[Task description] List the three dances that made up Interplay, according to the dance review, and give the name that appears in parentheses with each one.

[Selected excerpt]
And then, the next night we attended the Sydney Dance Company’s show, Interplay. It comprised three dances, “2 in D Minor” (by Rafael Bonachela), “Raw Models” (by Jacopo Godani), and “L’Chaim” (Gideon Obarzanek). They were three wonderful and very different performances, but the one I want to talk about here is the last, “L’Chaim”, which, you might know, means “To life” in Hebrew/Yiddish. It is a dance that directly addresses both the audience’s curiosity about the artists as well as what an audience member might seek from attending a performance. It’s a clever, entertaining and provocative piece.

“L’Chaim” is a work that combines dance (choreographed by Gideon Obarzanek) and text (written by David Woods). It commences with the dancers on stage in – hmm – play clothes, dancing or, perhaps, rehearsing a dance. They dance, stop and talk, and dance again. But, while this is going on, they are being asked questions from the audience. Often the questions are directed to individual dancers – “the German-looking one”, “the youngest”, “you with the spiky hair” – and so a microphone is passed around from dancer to dancer who attempts to answer questions while continuing to dance. And the questions are those we might like to ask: “Who is the youngest?”, “Are you grumpy”, “Does it take a lot of strength to do that?”, “Say your cat died yesterday and you had to bury it – would you be sad when you were dancing? What would it look like?”, and “Do you know what we want?”. The dancer’s answer to the latter was “to be entertained”. She went on to suggest that the audience doesn’t want to be made to feel sad”. The interrogation ends only when the questioner admits to being sad and is invited onto the stage.

[Stored data]
First-principles data

SrCaGa2Si2 (P6_3/mmc, #194)
functional: r2SCAN
mean Bader charge on strontium atoms: 1.35 e
mean Bader charge on calcium atoms: 1.36 e
mean Bader charge on gallium atoms: -0.43 e
mean Bader charge on silicon atoms: -0.92 e

Tl3UGe2Se6 (C2/m, #12)
functional: r2SCAN+rVV10
mean Bader charge on thallium atoms: 0.54 e
mean Bader charge on uranium atoms: 1.94 e
mean Bader charge on germanium atoms: 0.77 e
mean Bader charge on selenium atoms: -0.85 e

Cs2TlAcBr6 (P2_1/c, #14)
functional: r2SCAN+rVV10
mean Bader charge on cesium atoms: 0.86 e
mean Bader charge on thallium atoms: 0.69 e
mean Bader charge on actinium atoms: 2.15 e
mean Bader charge on bromine atoms: -0.76 e

Ba2Cu3 (R-3m, #166)
functional: r2SCAN
mean Bader charge on barium atoms: 1.14 e
mean Bader charge on copper atoms: -0.76 e

YMg2 (Fd-3m, #227)
functional: r2SCAN
mean Bader charge on yttrium atoms: 1.15 e

Pd2Ge (P4/nmm)
functional: r2SCAN
mean Bader charge on palladium atoms: -0.22 e
mean Bader charge on germanium atoms: 0.44 e

LaMgCuIn (F-43m, #216)
functional: r2SCAN
mean Bader charge on lanthanum atoms: 1.22 e
mean Bader charge on magnesium atoms: 1.43 e
mean Bader charge on copper atoms: -1.10 e
mean Bader charge on indium atoms: -1.55 e

C18H14ClN3 (P-1, #2)
functional: r2SCAN+rVV10
mean Bader charge on carbon atoms: 0.16 e
mean Bader charge on hydrogen atoms: 0.09 e
mean Bader charge on nitrogen atoms: -1.33 e
mean Bader charge on chlorine atoms: -0.30 e

Fe3Ni12Ga (P4/mmm, #123)
functional: r2SCAN
mean Bader charge on iron atoms: 0.53 e
mean Bader charge on nickel atoms: -0.17 e
mean Bader charge on gallium atoms: 0.43 e

Ca4RhPd3 (P4/mmm, #123)
functional: r2SCAN
mean Bader charge on calcium atoms: 1.31 e
mean Bader charge on rhodium atoms: -1.44 e
mean Bader charge on palladium atoms: -1.27 e

Mg2NiRh (P4/mmm, #123)
functional: r2SCAN
mean Bader charge on magnesium atoms: 1.57 e
mean Bader charge on nickel atoms: -1.22 e
mean Bader charge on rhodium atoms: -1.92 e

Ba3Pt3Ga8 (Immm, #71)
functional: r2SCAN
mean Bader charge on barium atoms: 1.25 e
mean Bader charge on platinum atoms: -1.20 e
mean Bader charge on gallium atoms: -0.02 e

BaN4 (P-1, #2)
functional: r2SCAN
mean Bader charge on barium atoms: 1.49 e
mean Bader charge on nitrogen atoms: -0.37 e

C13H10N4O4 (P-1, #2)
functional: r2SCAN+rVV10
mean Bader charge on carbon atoms: 0.20 e
mean Bader charge on hydrogen atoms: 0.15 e
mean Bader charge on oxygen atoms: -0.51 e
mean Bader charge on nitrogen atoms: -0.51 e

MnCo3Ga2 (Cmmm)
functional: r2SCAN
mean Bader charge on manganese atoms: 0.55 e
mean Bader charge on cobalt atoms: -0.34 e
mean Bader charge on gallium atoms: 0.24 e

Pb2Al2Si2O9 (Pbcn, #60)
functional: r2SCAN
mean Bader charge on lead atoms: 1.42 e
mean Bader charge on aluminum atoms: 2.60 e
mean Bader charge on silicon atoms: 3.31 e
mean Bader charge on oxygen atoms: -1.63 e

ZrTiSe4 (P2/m, #10)
functional: r2SCAN+rVV10
mean Bader charge on zirconium atoms: 2.01 e
mean Bader charge on titanium atoms: 1.73 e
mean Bader charge on selenium atoms: -0.93 e

Cu2CrTi3(PO4)6 (P1, #1)
functional: r2SCAN+U
mean Bader charge on copper atoms: 1.11 e
mean Bader charge on chromium atoms: 2.03 e
mean Bader charge on titanium atoms: 2.50 e
mean Bader charge on phosphorus atoms: 3.91 e
mean Bader charge on oxygen atoms: -1.47 e

Eu2RhIrSn4 (Amm2, #38)
functional: r2SCAN
mean Bader charge on europium atoms: 1.30 e
mean Bader charge on rhodium atoms: -1.11 e
mean Bader charge on iridium atoms: -1.48 e
mean Bader charge on tin atoms: 0.00 e

Cs2KTlF6 (Fm-3m, #225)
functional: r2SCAN
mean Bader charge on cesium atoms: 0.93 e
mean Bader charge on potassium atoms: 0.89 e
mean Bader charge on thallium atoms: 1.90 e
mean Bader charge on fluorine atoms: -0.77 e

HfCoNiZn (F-43m)
functional: r2SCAN
mean Bader charge on hafnium atoms: 1.51 e
mean Bader charge on cobalt atoms: -0.61 e
mean Bader charge on nickel atoms: -0.84 e
mean Bader charge on zinc atoms: -0.06 e

VNi2Ir (I-4m2)
functional: r2SCAN
mean Bader charge on vanadium atoms: 1.27 e
mean Bader charge on nickel atoms: -0.13 e
mean Bader charge on iridium atoms: -1.02 e

C2PN3Cl4 (Cmcm, #63)
functional: r2SCAN+rVV10
mean Bader charge on carbon atoms: 1.41 e
mean Bader charge on phosphorus atoms: 3.31 e
mean Bader charge on nitrogen atoms: -1.52 e
mean Bader charge on chlorine atoms: -0.39 e

Ti5V7 (P-3m1, #164)
functional: r2SCAN
mean Bader charge on titanium atoms: 0.89 e
mean Bader charge on vanadium atoms: -0.64 e

MoRu (Cmmm)
functional: r2SCAN
mean Bader charge on molybdenum atoms: 0.66 e
mean Bader charge on ruthenium atoms: -0.66 e

Rh2CuBi (Fm-3m, #225)
functional: r2SCAN
mean Bader charge on rhodium atoms: -0.39 e
mean Bader charge on copper atoms: 0.19 e
mean Bader charge on bismuth atoms: 0.60 e

Bi3S4 (R-3m, #166)
functional: r2SCAN+rVV10
mean Bader charge on bismuth atoms: 1.19 e
mean Bader charge on sulfur atoms: -0.89 e

Sr2AuSi (Amm2)
functional: r2SCAN
mean Bader charge on strontium atoms: 1.33 e
mean Bader charge on gold atoms: -1.67 e
mean Bader charge on silicon atoms: -0.98 e

Pr4N2Te3 (Pnma, #62)
functional: r2SCAN+rVV10
mean Bader charge on praseodymium atoms: 1.83 e
mean Bader charge on nitrogen atoms: -1.73 e
mean Bader charge on tellurium atoms: -1.28 e

CaLaAu3 (Cmcm)
functional: r2SCAN
mean Bader charge on calcium atoms: 1.39 e
mean Bader charge on lanthanum atoms: 1.68 e
mean Bader charge on gold atoms: -1.02 e

BaMgCdAs2 (P3m1)
functional: r2SCAN+rVV10
mean Bader charge on barium atoms: 1.33 e
mean Bader charge on magnesium atoms: 1.59 e
mean Bader charge on cadmium atoms: 0.39 e
mean Bader charge on arsenic atoms: -1.66 e

Y4W2Zn3C3 (C2/c, #15)
functional: r2SCAN
mean Bader charge on yttrium atoms: 1.66 e
mean Bader charge on tungsten atoms: 0.83 e
mean Bader charge on zinc atoms: -0.89 e
mean Bader charge on carbon atoms: -1.87 e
Computed values

We ran r²SCAN on the (101) TiRu₃Al₂ surface (P4/mmm) (11.4 Å thick) and found that its work function Φ is 4.20 eV.
When a neutral vacancy on the Mg sublattice in ordered Ba₀.₅Ca₀.₅Mg₀.₅Zn₀.₅ (F4̄3m) (supercell of 32 atoms) is calculated with optB88-vdW, the average DOS within approximately ±0.4 eV of the Fermi level is 0.855 states/eV per atom.
We ran r²SCAN on TaIr (P4/mmm) and found that its average DOS within approximately ±0.4 eV of the Fermi level is 0.710 states/eV per atom.
When a neutral Ta vacancy (next to 5 Si, 4 Ta and 6 Ti) in Ti5Ta5Si6 (Amm2) (32-atom cell, from the pure elements) is calculated with GGA-PBEsol, the E_f is 3.09 eV.
We ran r²SCAN+SOC on the (0001) Ba₃IrC₃N₃ surface (P6₃/m) (11.4 Å thick) and found that its surface formation energy is 0.60 J m-2.
We ran WC on the (010) surface of Mg2ZnSi (Amm2) (9.7 Å film) and found that its work function Φ is 3.78 eV.
In experiments on ZnTiO3 (R-3), the band gap is 3.1 eV. We ran r²SCAN on LiNbO3-type ZnTiO₃ (R3c) and found that its computed widest band gap in the vicinity of the Fermi level is 3.225 eV and its computed energy gap between occupied and unoccupied states is 3.225 eV.
We ran r²SCAN on LuZrCoNiAl (Pmm2) and found that its formation enthalpy is -0.45 eV per atom.
We ran PET-OMat-S (machine-learned potential) on LaScCuNi3 (P3m1) and found that its average volume per atom is 17.2 Å³ per atom.
We ran WC on Bi substituting for Si in B2 FeSi (1/16 substitution) (remark: doubtful: the average over energy may be far from the value at the Fermi level itself, and can even change the other way) and found that its average DOS within approximately ±0.4 eV of the Fermi level is 0.651 states/eV per atom.
When the (0001) Nb₂W₅ surface (R3̄m) (19.3 Å thick) is calculated with GGA-PBEsol, the average DOS within approximately ±0.2 eV of the Fermi level is 0.662 states/eV per atom.
When the (100) surface of BaCu2Si (Pmmn) (6.2 Å film) is calculated with GGA-PBEsol, the work function Φ is 3.31 eV.
We ran LDA on the (100) beta-KBH₄ surface (4.6 Å thick) and found that its electron affinity χ is 1.46 eV.
When a neutral Te-on-Cd antisite in ordered Cd₀.₂₅Hg₀.₇₅Se₀.₇₅Te₀.₂₅ (R3m) (supercell of 32 atoms) is calculated with r²SCAN, the mean outward relaxation of the nearest neighbours around the defect is 0.105 Å and the largest atomic shift in the host crystal is 0.251 Å.
In experiments on MgCu2SiS4 (Pmn21), the band gap is 3.2 eV (powder, UV/Vis/NIR diffuse reflectance). We ran RS-DDH on wurtzite-stannite MgCu₂SiS₄ and found that its computed widest band gap in the vicinity of the Fermi level is 3.182 eV and its computed energy gap between occupied and unoccupied states is 3.182 eV.
Measurements on LiO (P63/mmc) find an optical gap of 3.0 eV (powder, 295 K, UV/Vis diffuse reflectance). When hexagonal LiO (P63/mmc) is calculated with HSE03, the computed widest band gap in the vicinity of the Fermi level is 4.373 eV and the computed energy gap between occupied and unoccupied states is 4.373 eV.
We ran GGA-PBEsol on the (0001) Fe₃Ni surface (R3̄m) (4.8 Å thick) and found that its net spin moment is 2.18 μ_B/atom.
We ran r²SCAN+SOC on the (110) CuPtSb surface (F4̄3m) (6.4 Å thick) and found that its work function Φ is 4.79 eV.
We ran rMS-RPBEl on the (110) Y₃ScAg₂ surface (P4/mmm) (10.1 Å thick) and found that its average DOS within approximately ±0.2 eV of the Fermi level is 1.077 states/eV per atom.
When Zn substituting for B in Ga2BAs2Sb (Cm) (1 in 5) is calculated with HSE06, the computed widest band gap in the vicinity of the Fermi level is 1.306 eV and the computed energy gap between occupied and unoccupied states is 0.000 eV.
When the (100) surface of Cd3Hg2S4Se (I-4m2) (4.2 Å film) is calculated with r²SCAN+D3(BJ), the electron affinity χ is 3.95 eV.
We ran rev-vdW-DF2 on As substituting for Sb (next to 3 Hf and 2 Mo) in HfMoSb₄ (Cm) (1/32 substitution) (remark: doubtful: it includes the strain energy of another functional's geometry) and found that its substitutional energy is -0.29 eV.
When a neutral vacancy on the Se sublattice (site 2 of 8) in ordered Ta₀.₅Nb₀.₅WSe₄ (P3m1) (36-atom supercell, elemental reference states) is calculated with OFR2 (remark: doubtful: it includes the strain energy of another functional's geometry), the E_f is 3.54 eV.
We ran optB88-vdW on the (110) Hf₄MoPd surface (P4/mmm) (7.0 Å thick) and found that its computed Eg is 0.00 eV.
Crystal, Space group, Case, Functional, Result, measured
Ca4TiN4, P-1, -, r²SCAN, lattice constant a 5.972 Å; lattice constant b 6.008 Å; lattice constant c 8.957 Å; density 3.111 g/cm³; mean distance to the nearest neighbour 2.150 Å, "a = 5.976, b = 6.013, c = 8.988 Å (crystal structure determination, on the paper's own axes)"
Ti2BN, Cmcm, -, r²SCAN, lattice constant a 3.138 Å; lattice constant b 17.10 Å; lattice constant c 3.008 Å; density 4.959 g/cm³; mean distance to the nearest neighbour 1.954 Å; shortest distance from Ti to its first shell of neighbours 2.002 Å, -
MgAl2O4, Cmcm, +0.5% uniaxial strain along [001], r²SCAN, lattice constant a 2.773 Å; lattice constant b 9.158 Å; lattice constant c 9.419 Å; density 3.950 g/cm³; mean distance to the nearest neighbour 1.901 Å; shortest distance from Mg to its first shell of neighbours 2.017 Å, "MgAl2O4 (Cmcm): a = 2.79, b = 9.213, c = 9.397 Å (single crystal, single-crystal X-ray diffraction, on the paper's own axes); unstrained MgAl2O4 (Fd-3m): density 3.6 g/cm³"
titanium mononitride (TiN), -, -, r²SCAN, lattice constant a 4.233 Å; density 5.420 g/cm³; mean distance to the nearest neighbour 2.116 Å; shortest distance from Ti to another atom 2.116 Å, "a = 4.24 Å (rock salt, 300 K), density 5.44 g/cm³ (NaCl type)"
ordered In0.5Sc0.5BN2, I-42m, -, r²SCAN, lattice constant a 4.079 Å; lattice constant c 9.345 Å; density 5.070 g/cm³; mean distance to the nearest neighbour 1.770 Å, -
Si4GeSn3, R3m, +2% biaxial strain in the (0001) plane, r²SCAN, lattice constant a 4.227 Å; lattice constant c 40.89 Å; density 4.261 g/cm³; mean distance to the nearest neighbour 2.515 Å; shortest distance from Sn to its first shell of neighbours 2.580 Å; longest distance from Sn to its first shell of neighbours 2.727 Å, -
ordered Ga0.25Al0.75As, Pmm2, -, r²SCAN, lattice constant a 4.016 Å; lattice constant b 8.032 Å; lattice constant c 5.668 Å; density 4.090 g/cm³; mean distance to the nearest neighbour 2.457 Å; mean distance from As to its 4 nearest neighbours 2.458 Å, -
Ta4AlW5, P4/mmm, -1% biaxial strain in the (001) plane, r²SCAN, lattice constant a 3.245 Å; lattice constant c 15.54 Å; density 16.95 g/cm³; mean distance to the nearest neighbour 2.758 Å; shortest distance from W to its first shell of neighbours 2.671 Å; longest distance from W to its first shell of neighbours 3.245 Å, -
litharge (lead monoxide), -, +1.5% biaxial strain in the (110) plane, r2SCAN+rVV10, lattice constant a 4.003 Å; lattice constant c 5.086 Å; density 9.097 g/cm³; mean distance to the nearest neighbour 2.322 Å; shortest distance from O to its first shell of neighbours 2.322 Å; longest distance from O to its first shell of neighbours 2.322 Å, "unstrained PbO (litharge (tetragonal), P4/nmm): density 9.35 g/cm³; unstrained PbO (α, tetragonal, P4/nmm): a = 3.97, c = 5.02 Å"
SrMgAg2In2, P-3m1, -, r²SCAN, lattice constant a 4.757 Å; lattice constant c 7.615 Å; density 6.200 g/cm³; mean distance to the nearest neighbour 2.936 Å; shortest distance from Ag to its first shell of neighbours 2.762 Å; longest distance from Ag to its first shell of neighbours 3.048 Å, -
Al2Te5, Cmc21, -, HSE06+D3, lattice constant a 4.143 Å; lattice constant b 16.06 Å; lattice constant c 13.96 Å; density 4.950 g/cm³; mean distance to the nearest neighbour 2.655 Å; shortest distance from Te to its first shell of neighbours 2.563 Å, -
V5Pd, Cmmm, -0.75% uniaxial strain along [001], r²SCAN, lattice constant a 4.386 Å; lattice constant b 12.31 Å; lattice constant c 2.978 Å; density 7.462 g/cm³; mean distance to the nearest neighbour 2.495 Å; shortest distance from V to its first shell of neighbours 2.455 Å, -
SrYZn2Ga2, P-3m1, -, GGA-PBEsol, lattice constant a 4.436 Å; lattice constant c 7.628 Å; density 5.705 g/cm³; mean distance to the nearest neighbour 2.774 Å, -
Sc2GaP, Cmcm, +0.5% biaxial strain in the (001) plane, r²SCAN, lattice constant a 3.877 Å; lattice constant b 21.14 Å; lattice constant c 3.823 Å; density 4.041 g/cm³; mean distance to the nearest neighbour 2.560 Å; shortest distance from Ga to its first shell of neighbours 2.517 Å, -
Ir2CuAl4, R-3m, -, r²SCAN, lattice constant a 4.212 Å; lattice constant c 19.96 Å; density 9.027 g/cm³; mean distance to the nearest neighbour 2.503 Å, -
Sr2TaNbO7, Cm, -4.5% biaxial strain in the (001) plane, r²SCAN, lattice constant a 6.587 Å; lattice constant b 9.848 Å; lattice constant c 5.978 Å; density 4.896 g/cm³; mean distance to the nearest neighbour 1.958 Å; shortest distance from Sr to its first shell of neighbours 2.379 Å, -
Sr2BeP2, Cmc21, -, r²SCAN, lattice constant a 3.989 Å; lattice constant b 17.04 Å; lattice constant c 7.296 Å; density 3.297 g/cm³; mean distance to the nearest neighbour 2.521 Å, -
WRu5, P-62m, -, r²SCAN, lattice constant a 4.730 Å; lattice constant c 4.296 Å; density 13.75 g/cm³; mean distance to the nearest neighbour 2.661 Å, -
BaSbAs, Amm2, at 3 GPa, r²SCAN, lattice constant a 4.406 Å; lattice constant b 19.22 Å; lattice constant c 4.342 Å; density 6.035 g/cm³; mean distance to the nearest neighbour 2.929 Å; shortest distance from Sb to its first shell of neighbours 2.913 Å, -
Co3Cu, I4/mmm, -, r²SCAN, lattice constant a 3.535 Å; lattice constant c 7.063 Å; density 9.045 g/cm³; mean distance to the nearest neighbour 2.498 Å, -
InGaPAs, Pmm2, -2.4% uniaxial strain along [001], r²SCAN, lattice constant a 4.097 Å; lattice constant b 4.123 Å; lattice constant c 5.677 Å; density 5.029 g/cm³; mean distance to the nearest neighbour 2.452 Å; shortest distance from Ga to its first shell of neighbours 2.405 Å, -
Mg2SiO4, Cmc21, -1.2% biaxial strain in the (001) plane, r²SCAN, lattice constant a 2.731 Å; lattice constant b 9.264 Å; lattice constant c 9.429 Å; density 3.917 g/cm³; mean distance to the nearest neighbour 1.841 Å; shortest distance from Mg to its first shell of neighbours 1.988 Å, unstrained Mg2SiO4 (Pnma): density 3.222 g/cm³ (300 K)
Sc2GaN3, I4/mmm, -1% biaxial strain in the (001) plane, HSE, lattice constant a 3.102 Å; lattice constant c 13.24 Å; density 5.257 g/cm³; mean distance to the nearest neighbour 2.158 Å; shortest distance from Ga to its first shell of neighbours 2.163 Å; longest distance from Ga to its first shell of neighbours 2.193 Å, -
Sr2CdO3, P-3m1, -, r²SCAN, lattice constant a 3.574 Å; lattice constant c 8.516 Å; density 5.917 g/cm³; mean distance to the nearest neighbour 2.485 Å, -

[The answer] The three dances are "2 in D Minor" (Rafael Bonachela), "Raw Models" (Jacopo Godani), and "L'Chaim" (Gideon Obarzanek).